Twenty-seven Syrian refugees have arrived in Sarnia-Lambton since last fall and as many as 75 more are expected, says a resettlement worker with the YMCA Learning and Career Centre.

“We originally thought 26 would come but now it looks more like 100,” said Roxanne Gilroy-Machado.

The families already here have been privately sponsored by various church groups, as well as a single Iraqi man who arrived in February under similar circumstances.

The first 27 came to Sarnia in the wave of 25,000 Syrian refugees the Liberal government pledged to resettle in Canada by the end of February. That target has been met, and Gilroy-Machado anticipates another 25,000 will be brought to Canada by the end of the year.

Immigration Minister John McCallum says the Liberal government intends to accept between 35,000 and 50,000 this year.

While most Syrian refugees are government sponsored and guaranteed government funding their first year in Canada, local private sponsor groups are raising about $30,000 to support each family coming to Sarnia.

Fundraising in Sarnia and the community’s enthusiasm has snowballed, said Gilroy-Machado.

Church groups working together set up the Lambton Refugee Sponsor Network to co-ordinate the effort, she said.  With that kind of organization, there are at least 20 more applications being made to sponsor families of four or more.

The refugees already here are busy learning English and some have taken part-time jobs while they learn the language.

“All the adults except two are coming to the Learning and Career Centre to learn English. All the children are attending school,” Gilroy-Machado said.

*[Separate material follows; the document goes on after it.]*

First-principles data

| Crystal | Symmetry | System | Functional | Remark | Result |
|---|---|---|---|---|---|
| diamond cubic Si | - | interstitial arsenic atom, charge state +1 | r²SCAN | - | minimum arsenic–silicon separation r_min 2.36 angstrom; As–Si stretching force constant for the nearest Si atom 7.6 eV/Å²; 2nd shortest As-Si interatomic distance around As 2.41 angstrom; As–Si stretching force constant for the 2nd nearest Si atom 5.5 eV/Å²; distance from As to each of its 3rd to 4th closest Si neighbors 2.47 angstrom; radial force constant per pair for the 3rd to 4th shortest As–Si distances 4.6 eV/Å² |
| heavily doped SiGe (F-43m) with 0.926% substitution of Ge by Bi ([Bi] = 2.2×10²⁰ cm⁻³) | - | periodically doped ordered alloy, neutral impurities, r2SCAN cell parameters from before doping, excluding SOC | TASK on r²SCAN geometries | not checked against measurements | doping-induced energy shift of the bottom level of the split CB edge manifold -0.073 eV; spectral weight of the lowest sublevel of the split CBM 45 %; doping-induced energy shift of the second level from the bottom of the split CB edge manifold -0.015 eV; Bloch spectral weight of the next-to-lowest level of the split CB edge 50 % |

The first Syrian family in Sarnia arrived in January and became ambassadors to those who followed, she said.

“It’s amazing they were first because he (the father, Mohammed Al-Khalil) is very comfortable with being in the public eye and welcoming others.

“He’s working part-time at a restaurant so he can maximize his ability to learn English, and he’s going out to the airport to meet families as they arrive.

“He’s already giving back to the community.”

Just three years ago, before war shattered their country, these refugees lived normal lives, going to work, going to school and enjoying a good standard of living in a beautiful country, Gilroy-Machado said.

“It’s important we see them as people, not refugees like those in the news media. These are people who are motivated and hard-working but everything they knew is gone.

“To put it mildly, they’ve experienced trauma and they have a fear of the unknown.

“When I see a smile and hear them enjoying themselves, I know it’s because they feel how welcome they are.

“And I see a lot of smiling faces,” she added.  “It’s going well.”